Type level string (Symbol) parser combinators. A Parsec-like for Symbols; thus, Symparsec! With many of the features you'd expect:

  • define parsers compositionally, largely as you would on the term level
  • pretty, detailed parse errors
  • decent performance (for simple parsers)

Parsers may also be reified and used at runtime with guaranteed identical behaviour via a healthy dose of singletons.

Requires GHC >= 9.6.

Examples

Define a type-level parser:

import Symparsec
type PExample = Skip 1 :*>: Isolate 2 NatHex :<*>: (Literal "_" :*>: TakeRest)

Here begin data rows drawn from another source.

Machine-learning estimates, not calculations

P63/mmc Hf2S(0001) on P6/mmm SrAg5(10-10) by ML-r2SCAN+rVV10 => ideal work of separation (W_sep) 2.67 J/m2
monoclinic HfTe3(001)/tetragonal TiAl(001) interface by ML-r2SCAN+rVV10 => ideal work of separation (W_sep) 2.92 J/m2
Ru(0001) on Ta-ended 211 MAX-type Ta2AlC(0001) by ML-r2SCAN+rVV10 (remark: this method has passed no lab check, and failed one on pairs that react) => separation work 5.97 J/m2
I4/mcm Ta2Ni(110) on Pnnm RuP2(010) by ML-r2SCAN+rVV10 (remark: this method failed a lab check: work of separation) => ideal work of separation (W_sep) 4.69 J/m2
orthorhombic MoP2(010)/monoclinic HgCdO2(100) interface by ML-r2SCAN+rVV10 (remark: this method failed a lab check: work of separation) => ideal work of separation (W_sep) 1.55 J/m2
cubic TmAu(100)/tetragonal NbPd3(112) interface by ML-r2SCAN+rVV10 => ideal work of separation (W_sep) 3.38 J/m2
hexagonal AuSn(10-11)/trigonal Ti3O(0001) interface by ML-r2SCAN+rVV10 => ideal work of separation (W_sep) 3.24 J/m2
Sr(111) on VB(101) (CrB structure) by ML-r2SCAN+rVV10 (remark: this method has passed no lab check, and failed one on pairs that react) => separation work 2.13 J/m2
tetragonal MnPd(101)/orthorhombic Ru5Si3(110) interface by ML-r2SCAN+rVV10 => ideal work of separation (W_sep) 4.01 J/m2
orthorhombic BaPd(010)/cubic NaBr(110) interface by ML-r2SCAN+rVV10 (remark: this method failed a lab check: work of separation) => ideal work of separation (W_sep) 0.35 J/m2
α-Tl(0001)/monoclinic ZnSiO3(100) interface by ML-r2SCAN+rVV10 (remark: this method failed a lab check: work of separation) => ideal work of separation (W_sep) 0.95 J/m2
antifluorite K2Te(110)/tetragonal AlInAs2(100) [zincblende (110)] interface by ML-r2SCAN+rVV10 => ideal work of separation (W_sep) 0.59 J/m2
cubic Nb3Sn(110)/cubic TbHg(110) interface by ML-r2SCAN+rVV10 => ideal work of separation (W_sep) 3.09 J/m2
trigonal Zr5Te6(10-11)/L12 ThRh3(110) interface by ML-r2SCAN+rVV10 => ideal work of separation (W_sep) 2.96 J/m2
delafossite PtCoO2(01-12)/monoclinic NdSe2(100) interface by ML-r2SCAN+rVV10 (remark: this method failed a lab check: work of separation) => ideal work of separation (W_sep) 1.3 J/m2
I4/mcm Hf2Ge(101) on P-3m1 ZrS2(0001) by ML-r2SCAN+rVV10 (remark: this method failed a lab check: work of separation) => ideal work of separation (W_sep) 1.24 J/m2
cubic FeCo(110)/rhombohedral NaInSe2(10-11) interface by ML-r2SCAN+rVV10 (remark: this method failed a lab check: work of separation) => ideal work of separation (W_sep) 1.69 J/m2
hexagonal TaB2(0001)/body-centered cubic W(100) interface by ML-r2SCAN+rVV10 => ideal work of separation (W_sep) 5.81 J/m2
Cmc21 BaZnF4(010) on R-3m RbSmS2(10-14) by ML-r2SCAN+rVV10 => ideal work of separation (W_sep) 0.62 J/m2
hexagonal YGa2(0001)/cubic ZnSe(111)A interface by ML-r2SCAN+rVV10 (remark: this method failed a lab check: work of separation) => ideal work of separation (W_sep) 2.01 J/m2
cubic Li2AgSb(110)/cubic Li2Se(110) interface by ML-r2SCAN+rVV10 => ideal work of separation (W_sep) 0.5 J/m2
Ir(111) on TaN(110) (rock salt type) by ML-r2SCAN+rVV10 (remark: this method has passed no lab check, and failed one on pairs that react) => separation work 4.54 J/m2
3C-Ag(111)/rhombohedral CuGaO2(11-20) interface by ML-r2SCAN+rVV10 (remark: this method failed a lab check: work of separation) => ideal work of separation (W_sep) 1.24 J/m2
Be(0001) on B-type pentoxide-type Ta2O5(110) by ML-r2SCAN+rVV10 (remark: this method failed a lab check: a work of adhesion's change between two substrates) => separation work 1.07 J/m2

Machine-learning estimates, not calculations

cubic Mo3Ga (110) on top of cubic TaIr3 (100) by estimated r2SCAN+rVV10 => work of separation 5.59 J/m²
antifluorite Rh2P (111) on top of cubic LaPb3 (100) by estimated r2SCAN+rVV10 => work of separation 2.43 J/m²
Machine-learning estimates, not calculations

Q: What does ML-predicted HSE06 give for Zn on Mg's site next to interstitial N in MgO (space group Fm-3m)?
A: The binding energy (positive if they attract) (Fermi level at the valence band's top) is -0.24 eV.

Machine-learning estimates, not calculations

## hcp ruthenium (P63/mmc), diffusion of Ru-site F via Ru vacancies
ML-predicted DFT (r2SCAN) results
migration barrier: 1.5 eV

## rhombohedral lithium tantalate (R3c), Pt_i diffusion, charge state +1
ML-hybrid DFT (HSE06) results
migration barrier: 1.63 eV

## tetragonal tin monoxide (P4/nmm), Pt_i diffusion, charge state +2
ML-predicted hybrid DFT (HSE06) results
migration barrier: 1.08 eV

## zinc-blende aluminum arsenide (F-43m), Ta_i diffusion, charge state -1
ML-estimated DFT (r2SCAN) results
migration barrier: 1.69 eV

## zinc-blende gallium arsenide (F-43m), Mg_i diffusion, charge state 0
surrogate hybrid DFT (HSE06) results
migration barrier: 1.26 eV

## monoclinic hafnium oxide (P21/c), diffusion of Hf-site Y via Hf vacancies, charge state -5
ML-hybrid DFT (HSE06) results
migration barrier: 2.79 eV

## fluorite-type calcium fluoride (Fm-3m), Sb_i diffusion, charge state +3
surrogate hybrid DFT (HSE06) results
migration barrier: 2.08 eV

## rutile titanium dioxide (P42/mnm), Fe_i diffusion, charge state +1
estimated DFT (r2SCAN) results
migration barrier: 0.73 eV

## zircon-type ZrSiO4 (I41/amd), Sn_i diffusion, charge state +4
surrogate hybrid DFT (HSE06) results
migration barrier: 1.26 eV

## LaAlO3 (R-3c), Br migration by the interstitial mechanism, rhombohedral, charge +1
surrogate DFT (r2SCAN) results
migration barrier: 1.5 eV

## Cu2O (Pn-3m), Ge migration by the interstitial mechanism, cuprite, charge +4
estimated DFT (r2SCAN) results
migration barrier: 0.89 eV

## zinc-blende boron nitride (F-43m), I_i diffusion, charge state -1
ML-DFT (r2SCAN) results
migration barrier: 2.93 eV

## SiC (P63mc), Ta migration by the interstitial mechanism, 4H, charge -1
surrogate hybrid DFT (HSE06) results
migration barrier: 2.35 eV

## wurtzite aluminum nitride (P63mc), diffusion of N-site P via N vacancies, charge state +3
ML-DFT (r2SCAN) results
migration barrier: 3.16 eV

## hexagonal lanthanum oxide (P-3m1), S_i diffusion, charge state 0
ML-DFT (r2SCAN) results
migration barrier: 0.89 eV

## BAs (F-43m), Ca migration by the interstitial mechanism, zinc-blende, charge +2
ML-hybrid DFT (HSE06) results
migration barrier: 1.98 eV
Machine-learning estimates, not calculations

With surrogate r2SCAN+rVV10, we obtain for tetragonal AlGaAs$_2$(100) [zincblende (110)] on cubic PbS(100) a work of separation of 0.5 J/m².
With surrogate r2SCAN+rVV10, we obtain for hexagonal NiAs(10-11) on TiSi$_2$(021) (Cmcm) a work of separation of 2.5 J/m².
Calculations on TiSi$_2$(111) (Fddd) on tetragonal SnO$_2$(100) with surrogate r2SCAN+rVV10 (remark: this method failed a lab check: work of separation) yield a work of separation of 2 J/m².
Calculations on tetragonal Pd$_4$Se(100) on hexagonal Hf(0001) with surrogate r2SCAN+rVV10 yield a work of separation of 5 J/m².
With surrogate r2SCAN+rVV10, we obtain for orthorhombic PtO$_2$(010) on monoclinic MgWO$_4$(010) a work of separation of 0.7 J/m².
With surrogate r2SCAN+rVV10, we obtain for Pm-3m SrTiO3(100) on Pnma Ba3GeO(010) a work of separation of 1.6 J/m².
Calculations on trigonal Ni$_2$In$_3$(0001) on tetragonal Pd$_4$Se(110) with surrogate r2SCAN+rVV10 yield a work of separation of 3.5 J/m².
Calculations on bcc Nb(110) on δ-Ni$_2$Si(100) with surrogate r2SCAN+rVV10 yield a work of separation of 4.3 J/m².
With surrogate r2SCAN+rVV10, we obtain for cubic Sr$_3$SnO(100) on trigonal Ag$_2$F(10-10) a work of separation of 2.8 J/m².
Calculations on tetragonal Nb$_5$Ge$_3$(211) on fcc Au(111) with surrogate r2SCAN+rVV10 yield a work of separation of 3 J/m².
Calculations on Ce(111) on top of YAlO$_3$(100) with surrogate r2SCAN+rVV10 (remark: this method failed a lab check: a work of adhesion's change between two substrates) yield a work of separation of 1.9 J/m².
With surrogate r2SCAN+rVV10, we obtain for cubic YIr$_2$(110) on half-Heusler YPtSb(110) (remark: this method failed a lab check: work of separation) a work of separation of 2.9 J/m².
Calculations on perovskite GdScO$_3$(001) on cubic BaSnO$_3$(110) with surrogate r2SCAN+rVV10 yield a work of separation of 3.2 J/m².
Calculations on rhombohedral Ni$_3$S$_2$(21-31) on rhombohedral CuFeO$_2$(01-12) with surrogate r2SCAN+rVV10 (remark: this method failed a lab check: work of separation) yield a work of separation of 0.7 J/m².
Calculations on CaCu5-type ThIr$_5$(11-21) on hexagonal NbSe$_2$(0001) with surrogate r2SCAN+rVV10 yield a work of separation of 2.2 J/m².
With surrogate r2SCAN+rVV10, we obtain for tetragonal ZrS(001) on orthorhombic CaTi$_2$O$_4$(001) a work of separation of 1 J/m².
With surrogate r2SCAN+rVV10, we obtain for Ir(111) on Ni2Si(210) (Co2Si structure) (remark: this method has passed no lab check, and failed one on pairs that react) a work of separation of 4.4 J/m².
With surrogate r2SCAN+rVV10, we obtain for tetragonal Ba$_2$PbO$_4$(110) on trigonal GeO$_2$(10-10) a work of separation of 2.2 J/m².
With surrogate r2SCAN+rVV10, we obtain for tetragonal AlGaAs$_2$(001) [zincblende (100)] on orthorhombic CaZrO$_3$(010) a work of separation of 1.3 J/m².
Calculations on tetragonal VNi$_3$(101) on cubic Mg$_2$Ge(110) with surrogate r2SCAN+rVV10 (remark: this method failed a lab check: work of separation) yield a work of separation of 3.2 J/m².
With surrogate r2SCAN+rVV10, we obtain for cubic KBr(100) on zircon-type HfSiO$_4$(110) a work of separation of 0.3 J/m².
With surrogate r2SCAN+rVV10, we obtain for P-3m1 CaZn2As2(10-11) on R-3 CaSnO3(01-12) a work of separation of 0.9 J/m².
With surrogate r2SCAN+rVV10, we obtain for tetragonal Cs$_2$HgO$_2$(110) on rhombohedral Cs$_2$O(10-14) a work of separation of 0.4 J/m².
With surrogate r2SCAN+rVV10, we obtain for half-Heusler LiAlGe(110) on cubic BaSnO$_3$(100) a work of separation of 1.9 J/m².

These calculated values have been blurred a little, so none is exact

crystal; symmetry; system; functional; remark; result
Ge; Fd-3m; +1 state of interstitially diffusing Co, diamond-cubic, unpaired electrons: 2; approximate r2SCAN; The search reached its limit of time before it had tried every likely hop, so a lower path is likelier than usual; kinetic barrier to long-range diffusion (in all three dimensions) 0.29 eV
monoclinic HfO2; -; S_O substitution next to Sr on the Hf site; approximate HSE06; S_O–Sr_Hf(+4) may not be converged; +4/+2 thermodynamic level below the CBM 4.25 eV
SiGe; -; Au_int^+1, ordered zinc-blende; approximate r2SCAN; -; diffusion barrier (in all three dimensions) 0.62 eV
Si2N2O; Cmc21; C on N's site next to a vacancy of N; approximate HSE06; "C_N–v_N can rearrange into a lower defect; v_N can rearrange into a lower defect"; binding energy (positive if they attract) (Fermi level at the conduction band's bottom) -1.17 eV
rutile SnO2; -; Ta_Sn substitutional defect paired with N occupying one O site at nearest-neighbour distance; approximate HSE06; "N_O–Ta_Sn(+6) may not be converged; the host may rearrange around N_O–Ta_Sn(+6); N_O(+5) can rearrange into a lower defect; N_O(+5) may not be converged; the host may rearrange around N_O(+5)"; fixed-charge binding energy (q = +6) -0.49 eV
wurtzite GaN; P63mc; complex of beryllium substituting for gallium and a magnesium atom occupying a gallium site; approximate HSE06; -; binding energy when E_F lies at mid-gap -0.39 eV
hexagonal La2O3; -; F_O-O_i complex; approximate HSE06; the host may rearrange around F_O–O_i(-3); binding energy (positive if they attract) (F_O(-1) + O_i(-2) → F_O–O_i(-3)) 0.79 eV
wurtzite AlN; -; Ga_i, q = +3; approximate HSE06; -; diffusion barrier (within the (0 0 1) plane) 1.55 eV
wurtzite ZnO; -; Mg replacing a Zn atom next to a V_O vacancy; approximate HSE06; -; depth of the +2/0 level below the CBM 1.2 eV
cubic In2O3; -; nearest-neighbour configuration of Si on the In sublattice and N substituting for O; approximate HSE06; -; depth of the +4/+3 level below the CBM 1.63 eV
diamond cubic Si; -; one P atom in place of a host Si atom immediately neighbouring a single C interstitial; approximate HSE06; -; binding energy with pair and constituents neutral 1.58 eV
Hf0.5Zr0.5O2 in hafnia's polar orthorhombic form, with Hf and Zr in alternate (001) planes; -; nearest-neighbour configuration of one Ta atom in place of a host Hf atom and Al substituting for Zr; approximate HSE06; -; E_B (neutral) 4.2 eV
BAs; F-43m; substitutional P on the As sublattice diffusing with a As vacancy with charge -1, zinc-blende, unpaired electrons: 2; approximate r2SCAN; In r2SCAN the search met a form with two or more host atoms on other elements' sites, 4.1 eV under the path's top; energy barrier for diffusion (excluding formation) (in all three dimensions) 6.83 eV
zinc-blende CdTe; F-43m; nearest-neighbour configuration of Cl occupying one Te site and Ga on the Cd sublattice; approximate HSE06; -; binding energy when E_F lies at the conduction band's bottom 0.39 eV
α-quartz SiO2; -; S_O substitutional defect with a single Al atom replacing Si as its nearest neighbour; approximate HSE06; -; defect-pair binding energy for Al_Si(-1) + S_O(+1) → Al_Si–S_O(0) 1.54 eV
MgO; -; F_O with a neighbouring V_O with charge +1, rock-salt; approximate r2SCAN; At the highest saddle the closed shell isn't the lowest electronic state; activation energy for migration (in all three dimensions) 4.34 eV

In place of calculations or measurements, all entries below give a machine-learned model's estimate of what the named method would yield. Some random noise has been added.

For the Ca(111)/TaN-ended ε-Fe2N-type Ta2N(-12-11) interface with 9.8e14 N atoms per square centimetre (remark: not checked against measurements), the relaxed adhesion energy (work per area to split the interface, minimized over which surface keeps the impurity) expected from ML-estimated r2SCAN is 2.7 J/m².
The ML-estimated r2SCAN number for the relaxed separation work (lower of the values for leaving the impurity on the film or on the substrate) of In(101) bonded to TaN(110) (rock salt structure) with Mn at 4.6 atoms per nm² in between (remark: not checked against measurements) is 2.4 J/m².
In the case of the Pd(001)/CaO(001) (rock salt structure) stack with 10.5 atoms of B per square nanometre between the layers (remark: this method failed a lab check: a work of adhesion's change between two substrates), the work of separation after relaxation from ML-estimated r2SCAN+rVV10 is 2.33 J/m².
Entry for the Na(110)/SrF2(111) (fluorite structure) interface with 7.0e14 atoms/cm² of B (remark: not checked against measurements): ML-estimated r2SCAN relaxed separation work = 0.2 J/m2.
Checked the ML-estimated r2SCAN relaxed separation energy per unit area for TiN(001) in contact with molybdenum disilicide-type WSi2(001) across an interface containing H at a coverage of 1/3 ML (remark: not checked against measurements) and got about 0.8 J/m².
According to ML-estimated r2SCAN+rVV10, the relaxed separation work (lower of the values for leaving the impurity on the film or on the substrate) for an interface holding Cl at 5.9 atoms per nm² between Ta(110) and bixbyite-type Sc2O3(110) (remark: this method failed a lab check: a work of adhesion's change between two substrates) equals 0.6 J/m².
Using ML-estimated r2SCAN, we find that the relaxed separation energy per unit area for the W(110)/B-ended aluminium diboride-type HfB2(0001) boundary decorated with 0.42 ML of S (remark: not checked against measurements) is 0.1 J/m2.
Density functional theory with ML-estimated r2SCAN puts the relaxed separation energy per unit area for a film of Ni(111) on N-ended ε-Fe2N-type Ta2N(11-21) with F at 10.8 atoms per nm² at the interface (remark: not checked against measurements) at 0.5 J/m2.
Evaluating the work of separation after relaxation for the Pd(111)/Al-ended LiAlO2(101) (γ-LiAlO2 structure) interface with 0.15 ML of S (remark: not checked against measurements) with ML-estimated r2SCAN gives 0.7 J/m².

README: all listed values are machine-learned estimates of what the stated method would give and should not be cited as calculations or measurements. Some random noise has been added.

As for the Ag(111)/B-terminated TaB2(0001) interface after the addition of a sheet density of 8.7e14 C atoms per cm² (remark: not checked against measurements), the relaxed work of separation with ML-estimated r²SCAN comes out at 1.16 J m-2.
The ML-estimated HSE06 pairing energy (neutral defects, > 0 is attractive) for a defect pair of a S atom occupying a Se lattice site and interstitial O in 2H-WSe<sub>2</sub> is 0.2 eV.
Evaluating the trap binding energy (last interstitial only, all species neutral, positive if trapped) for the complex formed when an interstitial Zr atom joins a cluster of two Al substituted next to a vacancy in diamond-cubic Ge (Fd-3m) with ML-estimated HSE06 gives 2.3 eV.
The short answer is that the ML-estimated r2SCAN+rVV10 relaxed separation work (lower of the values for leaving the impurity on the film or on the substrate) for Ti-terminated TiB2(0001) coated with CuAu(101), with 9.5e14 H atoms per square centimetre at the boundary (remark: this method has passed no lab check, and failed one on pairs that react) is 2.30 J m-2.
Our ML-estimated r²SCAN estimate of the film-substrate work of separation (including relaxation, with the impurity remaining on the surface where it is more stable) for Na(110) deposited over B at 1/3 monolayer coverage on B-terminated ZrB2(0001) (remark: not checked against measurements) is 1.5 J m-2.
The ML-estimated r²SCAN data give the work of separation for a layer of Pd(001) on a substrate of SrMoO3(110) with H at a coverage of 1/4 ML sandwiched between them (remark: not checked against measurements) as 1.1 J m-2.
The ML-estimated r²SCAN functional places the work of separation for an overlayer of Au(111) on Ta3N5(011) with 10.7 O atoms per square nanometre at the buried interface (remark: not checked against measurements) at 0.86 J m-2.
ML-estimated r²SCAN interfacial segregation energy for one O atom in an interstitial position at the interface between Re (hcp) and Si(111) (remark: an idealized interface): -0.1 eV.
Our ML-estimated HSE06 estimate of the binding energy (cost of moving the two defects far apart, all species neutral) for the product of the Ti adatom falling into the V_Mo defect in 1L MoS2 is 7.9 eV.
For vanadium on Ge's site next to Y on Ge's site in diamond-cubic Ge (Fd-3m), the binding energy (positive if they attract) (between neutral defects) expected from ML-estimated HSE06 is 2.73 eV.
Based on ML-estimated HSE06, the E_bind for neutral defects (positive means attraction) for a nearest-neighbor Cu_{Ge}–Mg_{Si} pair in zinc-blende SiGe (ordered alloy) is estimated at 1.45 eV.
The interfacial segregation energy for the Cl interstitial at the buried interface of BaSi6-covered Si(001) (remark: an idealized interface), according to ML-estimated r²SCAN, is -5.6 eV.
In the case of Au(111) in contact with NiGe(011) across an interface containing 7.5 atoms of H per square nanometre (remark: this method has passed no lab check, and failed one on pairs that react), the relaxed film-substrate work of separation from ML-estimated r2SCAN+rVV10 is 1.38 J m-2.

Estimates for ideal, clean interfaces

| Crystal | Method | Remark | Work of separation [J/m²] |
|---|---|---|---|
| YSi2(10-10) (P6/mmm) on an AlO2H(100) (Pnma) substrate | ML-r²SCAN+rVV10 | this method failed a lab check: work of separation | 0.31 |
| Sn(100) coating on N-ended TaN(10−12) (tungsten carbide structure) | ML-r²SCAN+rVV10 | this method has passed no lab check, and failed one on pairs that react | 1.24 |
| Pt(111) (Fm-3m) on a Ru7B3(10-10) (P63mc) substrate | ML-r²SCAN+rVV10 | - | 4.17 |
| I4/mcm Nb5Si3(101) on Pm-3m Pd3Sn(111) | ML-r²SCAN+rVV10 | - | 3.31 |
| TbTe(100) (Fm-3m) on an YGa2(0001) (P6/mmm) substrate | ML-r²SCAN+rVV10 | - | 1.52 |
| Pnma Nb2C(011) on R-3m Pt2Te3(0001) | ML-r²SCAN+rVV10 | - | 1.43 |
| ZrTe(11-20) (P-6m2) on a Na3P(0001) (P63/mmc) substrate | ML-r²SCAN+rVV10 | this method failed a lab check: work of separation | 0.88 |
| In(001) (I4/mmm) on a Mn2Au(110) (I4/mmm) substrate | ML-r²SCAN+rVV10 | - | 1.68 |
Throughout this document, values are a machine-learned model's estimates of what the named functional would produce, not calculations or measurements. Some random noise has been added.

For the interfacial segregation energy (energy at the preferred interface site, taking the semiconductor interior as zero) for the Hf interstitial sitting between the Al2Si2O7 film and the Ge (001) surface (remark: an idealized interface; a learned potential made the glass), the estimated DFT-r2SCAN value is -4.6 eV.
Next is substitutional In on the Si site at the buried interface of Ti2Pd3-covered Si (001) (remark: an idealized interface), where estimated DFT-r2SCAN puts the segregation energy (negative when the best interface site is more stable than a site inside the semiconductor) at -1.53 eV.
The estimated DFT-r2SCAN functional places the segregation energy (minimum dopant energy over interface sites minus its energy within the semiconductor) for an extra Zr atom between lattice sites at the boundary between Ge (001) and a film of W (remark: an idealized interface) at -2.3 eV.
Next is C on the Si sublattice located at the Si (001)/TiB boundary (remark: an idealized interface), where estimated DFT-r2SCAN puts the dopant segregation energy (positive if the dopant prefers the semiconductor interior to every interface site) at -1.0 eV.
[estimated DFT-r2SCAN] The interfacial segregation energy (energy at the preferred interface site, taking the semiconductor interior as zero) for interstitial Ta in the interfacial region of Mg/SiGe (110) (remark: an idealized interface) is -1.0 eV.
The table lists the estimated DFT-r2SCAN interface segregation energy for an extra Pt atom between lattice sites sitting between the ErBi film and the Si (110) surface (remark: an idealized interface) as -2.21 eV.
In the case of an interface between Sc5Si3 and Ge (001) containing vanadium at an interstitial site (remark: an idealized interface), the solute segregation energy (energy with the dopant at its preferred interface site less that with it in the semiconductor) from estimated DFT-r2SCAN is about -3.4 eV.
This section concerns Mg on a host lattice site at the interface that Si (110) forms with TaIr3 (remark: an idealized interface), whose interfacial segregation energy (energy at the preferred interface site, taking the semiconductor interior as zero) in estimated DFT-r2SCAN is about -3.2 eV.
Next is an interstitial C atom at the interface that Si (111) forms with LaGe (remark: an idealized interface), where estimated DFT-r2SCAN puts the best-site segregation energy at -2.5 eV.
Estimated DFT-r2SCAN predicts the best-site segregation energy for the Pt interstitial at the interface that Si (110) forms with Zr3Cu4Si2 (remark: an idealized interface) to be about -2.38 eV.
At the estimated DFT-r2SCAN level, the interfacial dopant segregation energy for the Mo3P/Si (111) interface with an interstitial Co atom (remark: an idealized interface) is about -2.02 eV.
At the estimated DFT-r2SCAN level, the dopant segregation energy (best interface site relative to the semiconductor interior, negative if the interface is preferred) for Si on the Ge sublattice in the interfacial region of Hf5Si3/Ge (111) (remark: an idealized interface) is -0.3 eV.

Machine-learning estimates, not calculations

crystal, case, theory, result
4H-SiC, Ge occupying one Si site paired with Se on the Si sublattice at nearest-neighbour distance, surrogate HSE06, binding energy with pair and constituents neutral 0 eV
polar orthorhombic HfO2, Li interstitial beside a Zr atom occupying a Hf site, estimated HSE06, defect-pair binding energy for Zr_Hf(0) + Li_i(0) → Zr_Hf–Li_i(0) 0.29 eV
α-Al2O3, substitutional In on the Al sublattice paired with a Sn atom occupying an Al site, ML-HSE06, complex binding energy for total charge -3 0.1 eV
Estimates for ideal, clean interfaces

According to surrogate r2SCAN+rVV10, P4/mmm NbIr(100) on P63/mcm Ti5Si3(10-11) has an ideal work of separation (W_sep) of 5.27 J/m2.
At the surrogate r2SCAN+rVV10 level, the orthorhombic SrCO3(101)/ferroelectric orthorhombic HfO2(100) interface shows an ideal work of separation (W_sep) of 1.2 J/m2.
At the surrogate r2SCAN+rVV10 level, the monoclinic Pt3Si(110)/rhombohedral MgPSe3(0001) interface (remark: this method failed a lab check: work of separation) shows an ideal work of separation (W_sep) of 0.72 J/m2.
According to surrogate r2SCAN+rVV10, the orthorhombic TiSi(210)/rhombohedral B(01-12) interface (remark: this method failed a lab check: work of separation) has an ideal work of separation (W_sep) of 3.43 J/m2.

Surrogate-model predictions

ML-r²SCAN+rVV10 run on chromium aluminum carbide (0001) (P63/mmc)/copper(II) sulfide (0001) (P63/mmc) junction finished: work of interfacial separation = 4.5 J/m²
ML-r²SCAN+rVV10 run on praseodymium dihydride (111) (Fm-3m)/scandium borate (10-11) (R-3c) junction (remark: this method failed a lab check: work of separation) finished: work of interfacial separation = 1 J/m²
ML-r²SCAN+rVV10 run on copper(111) (Fm-3m)/ZrRh3(111) (Pm-3m) junction finished: work of interfacial separation = 3.8 J/m²
ML-r²SCAN+rVV10 run on TiAl(101) on WSi2(110) (molybdenum disilicide structure) (remark: this method has passed no lab check, and failed one on pairs that react) finished: work of separation (WoS) = 3.7 J/m²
Estimated by a model fitted to DFT

When interstitial Ge atoms in the 0 charge state in zinc-blende InP is calculated with ML-estimated HSE06, the rate-limiting migration barrier is 0.88 eV. We ran ML-estimated r2SCAN on the 0 state of interstitial Ti in ZnS [F-43m] (zinc-blende) and found that its migration barrier is 1.18 eV.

Surrogate-model predictions

crystal; symmetry; system; theory; result
CuAu-I ordered InGaAs2; P-4m2; nearest-neighbor pair of a vacant Ga site and Ag at a Ga site, an ordered alloy; estimated HSE06; binding energy for all-neutral constituents 0.75 eV
wurtzite AlN; P63mc; Zr_Al substitution beside Fe at an Al site; ML-HSE06; neutral binding energy 2.08 eV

Machine-learning estimates, not calculations

According to ML-HSE06, a single O interstitial and a single Cr interstitial side by side in sapphire (Al2O3) (remark: shallow levels aren't counted) has a position of the +4/+3 level above the VBM of 0 eV. According to estimated HSE06, interstitial Be directly beside interstitial P in zinc-blende InP (remark: shallow levels aren't counted) has a (+2/+1) level measured from the valence band maximum of 0.06 eV.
Calculated results with some random noise added

monoclinic HfO2, strontium atom occupying a hafnium site beside sulfur on the oxygen site / approximate HSE06 (remark: the host may rearrange around Sr_Hf(0)) / charge-neutral pair binding energy 3.22 eV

Estimates for ideal, clean interfaces

With surrogate r2SCAN+rVV10, we obtain for I4$_1$/a HfGeO$_4$(112)/I$\bar{4}$2d AgAlTe$_2$(101) a work of separation per unit area of 0.91 J/m².
With surrogate r2SCAN+rVV10, we obtain for Fm$\bar{3}$m Li$_2$O(111)/I4/mmm Na$_2$HgO$_2$(110) a work of separation per unit area of 0.45 J/m².
With surrogate r2SCAN+rVV10, we obtain for Im$\bar{3}$m Ir$_3$Ge$_7$(110)/P6$_3$/mmc Sr(0001) a work of separation per unit area of 2.26 J/m².
Calculations on P21/c Ba3As14(010) on Pm-3m TlBr(110) with surrogate r2SCAN+rVV10 yield a work of separation per unit area of 0.37 J/m².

Use it to parse a type-level string (in a GHCi session):

ghci> :k! Run PExample "xFF_"
Run ...
= Right '( '(255, "etc"), "")

Use it to parse a different, term-level string:

ghci> import Singleraeh.Demote ( demote )
ghci> run' @PExample demote "abc_123"
Right ((188,"123"),"")

Why?

Via GHC.Generics, we may inspect Haskell data types on the type level. Constructor names are Symbols. Ever reify these, then perform some sort of checking or parsing on the term level? Symparsec does the parsing on the type level instead. Catch bugs earlier, get faster runtime.

Also type-level Haskell authors deserve fun libraries too!!

Design

The parser

A parser is a 3-tuple of:

  • a character parser; given a character and a state, returns
    • Cont s: keep going, here's the next state s
    • Done r: parse successful with value r, do not consume character
    • Err E: parse error, details in the E (a structured error)
  • an end handler, which takes only a state, and can only return Done or Err
  • an initial state

Running such a parser is very simple:

  • initialize state
  • parse character by character until end of input, or Done/Err

Parsers may not communicate with the runner any other way. This means no backtracking, chunking etc. This is a conscious decision, made for simplicity. We're still able to implement a good handful of parser combinators regardless, including a limited form of backtracking.

This is a rough overview. See the code & Haddocks for precise details.

Contributing

I would gladly accept further combinators or other suggestions. Please add an issue or pull request, or contact me via email or whatever (I'm raehik everywhere).

License

Provided under the MIT license. See LICENSE for license text.